The Jewish holiday of Purim is celebrated every year on the 14th day of the Hebrew month of Adar (around February/March). The holiday celebrates the salvation of the Jewish people during the time of Ancient Persia from the evil Haman who plotted to murder all of the Jews, according to the Biblical Book of Esther. The holiday is celebrated by reading the Book of Esther, which recounts the miracle of Purim, giving small gifts of food to one's neighbors (mishloah manot), donating to the poor and celebrating over a festive meal. Children and often adults also celebrate by dressing in costume.
During the Purim holiday in 1942, the Goldstein family gathered for a traditional Purim feast in their home in the town of Érmihályfalva (Hungary).
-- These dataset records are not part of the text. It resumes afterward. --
Calculated properties

compound, symmetry, method, bulk elastic modulus [GPa]
Pb2Sb2O4BrCl, Amm2, BEEF-vdW, 44
titanium indium sulfide (Ti2InS), R3m, PBEsol, 111
intermetallic CaAg3Au2, Imm2, PET-OMAD-S (machine-learned potential), 96
CsKPdI3Cl, Pm, PBEsol, 10
tantalum vanadium germanide (TaVGe), P-62m, PBEsol, 200
barium gold phosphide (BaAuP), I4_1md, PBEsol, 69
intermetallic Ir2Rh3Al5, P4/mmm, MACE-MPA-0 (machine-learned potential), 224
GaAl2N2As, I-4m2, PET-OMat-S (machine-learned potential), 119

Calculated properties

Within DFT-r2SCAN, Hf(P2S6)2 (space group I41/a, no. 88) is found to have an E_f of -0.51 eV atom⁻¹.
RbRa4F10 (space group I4/mmm) was studied in DFT-r2SCAN, where its E_f equals -3.61 eV atom⁻¹.
V5Mo4Re (space group P4/mmm, no. 123) was studied in DFT-r2SCAN, where its E_f equals -0.20 eV atom⁻¹.
Within DFT-r2SCAN, FeCr2SeS3 (space group Cm, no. 8) is found to have an E_f of -0.84 eV atom⁻¹.
Within DFT-r2SCAN, TiCuAl (space group Imma, no. 74) is found to have an E_f of -0.39 eV atom⁻¹.
La2PtCu3 (space group Pmm2, no. 25) was studied in DFT-r2SCAN, where its E_f equals -0.51 eV atom⁻¹.
Within r2SCAN+rVV10, TlSrCuCl4 (space group P21/m) is found to have an E_f of -1.76 eV atom⁻¹.
CsRbHI3 (space group Cmcm, no. 63) was studied in r2SCAN+rVV10, where its E_f equals -1.12 eV atom⁻¹.
Within DFT-r2SCAN, CaFe2PN (space group Cmcm, no. 63) is found to have an E_f of -0.81 eV atom⁻¹.
La2SnTe (space group R-3m, no. 166) was studied in r2SCAN+rVV10, where its E_f equals -1.42 eV atom⁻¹.
Ti2WSi6 (space group C222) was studied in DFT-r2SCAN, where its E_f equals -0.47 eV atom⁻¹.
Within DFT-r2SCAN, BaIrZnIn2 (space group P4/mmm, no. 123) is found to have an E_f of -0.43 eV atom⁻¹.
Within DFT-r2SCAN, Mg3Ni9C2P (space group P-3m1, no. 164) is found to have an E_f of -0.20 eV atom⁻¹.
Within r2SCAN+rVV10, Cs6PoCl4 (space group Cmcm, no. 63) is found to have an E_f of -1.96 eV atom⁻¹.
Within r2SCAN+U, ZnCrSiO5 (space group P-1, no. 2) is found to have an E_f of -2.31 eV atom⁻¹.
Ti3Pt3Zn2 (space group Immm, no. 71) was studied in DFT-r2SCAN, where its E_f equals -0.78 eV atom⁻¹.
Experimentally, ScSb (Fm-3m) has a formation enthalpy of -224 kJ/mol (298 K, direct synthesis calorimetry). Within r2SCAN+rVV10, ScSb (space group P63/mmc, no. 194) is found to have an E_f of -1.12 eV atom⁻¹.
LaBiPuO2 (space group I4mm) was studied in DFT-r2SCAN, where its E_f equals -2.75 eV atom⁻¹.
K3ReH8 (space group I-42m, no. 121) was studied in DFT-r2SCAN, where its E_f equals -0.33 eV atom⁻¹.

The neighbor's children entered singing festive Purim songs and received mishloah manot; the Goldstein children were dressed in carnival costumes to celebrate the joy of the holiday. This photograph captures Miriam Goldstein (on the left) dressed as a Roma girl and her sister Sara (on the right) dressed as a Romanian soldier. Two years later, the German army occupied Hungary. The Goldstein family was deported to the Oradea ghetto and a month later to Auschwitz, where the parents, Sheva and Yoel, and their three young children, Avraham, Aharon and Chaya, were murdered. Although Miriam, Sara and their other sister Beila were moved from one labor camp to another, they managed to stay together. Their mutual support fortified their determination to remain alive. The conditions in the labor camps did not permit the observance of tradition as was customary in their childhood home, but the sisters continued to pray from memory. They were finally lliberated in the Salzwedel concentration camp in April 1945; a year later, Sara and Miriam immigrated to Eretz Israel.
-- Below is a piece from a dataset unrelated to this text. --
Calculated properties

r2SCAN run on ZrH (zirconium monohydride) [#62] finished: V/N = 13.0 Å^3/atom; vs expt.: ZrH (P42/mmc): volume = 13.01 Å³/atom (diffraction)
optB86b-vdW run on LiHS·H2O [#36] finished: V/N = 12.0 Å^3/atom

During a collection day for Yad Vashem's "Gathering the Fragments" national campaign that took place in the Ramat Tamir neighborhood in Jerusalem, Miriam and Sara nee Goldstein donated precious family photographs documenting the joy of a Jewish family celebrating Purim on the eve of the Shoah.
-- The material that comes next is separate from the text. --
With HISS, we obtain for CoAu$_{7}$ (Fm$\bar{3}$m, cubic) (remark: not the ground state) a lowest optical phonon at the zone centre (negative if imaginary) of 50.13 cm⁻¹.
Calculations on YTi2InC (P4/mmm) with HSE06 hybrid DFT yield an elastic constant C33 of 269.7 GPa, an elastic constant C44 of 70.50 GPa, a Poisson's ratio (Hill average) of 0.210, a longitudinal speed of sound in a polycrystal of 6.516 km/s, a transverse speed of sound in a polycrystal of 3.947 km/s and an elastic Debye temperature of 498.9 K.
With r2SCAN meta-GGA, we obtain for PbCdSSe (P3m1) (on the lattice of PbHgSSe) a calculated band gap of 1.67 eV.
With r²SCAN0, we obtain for RbCdYCl6 (P312) a calculated band gap of 6.80 eV.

Yad Vashem has been gathering Holocaust-era documentation and artifacts like these in Israel and around the world since its inception. Despite the efforts made to gather these vital effects, many millions more remain scattered across the globe, in the private possession of Holocaust survivors and their families. Therefore, in 2011 Yad Vashem launched its "Gathering the Fragments" campaign to rescue personal Holocaust-era items. So far some 10,800 survivors and family members have donated some 241,000 items, including 93,000 photographs, to Yad Vashem for safekeeping.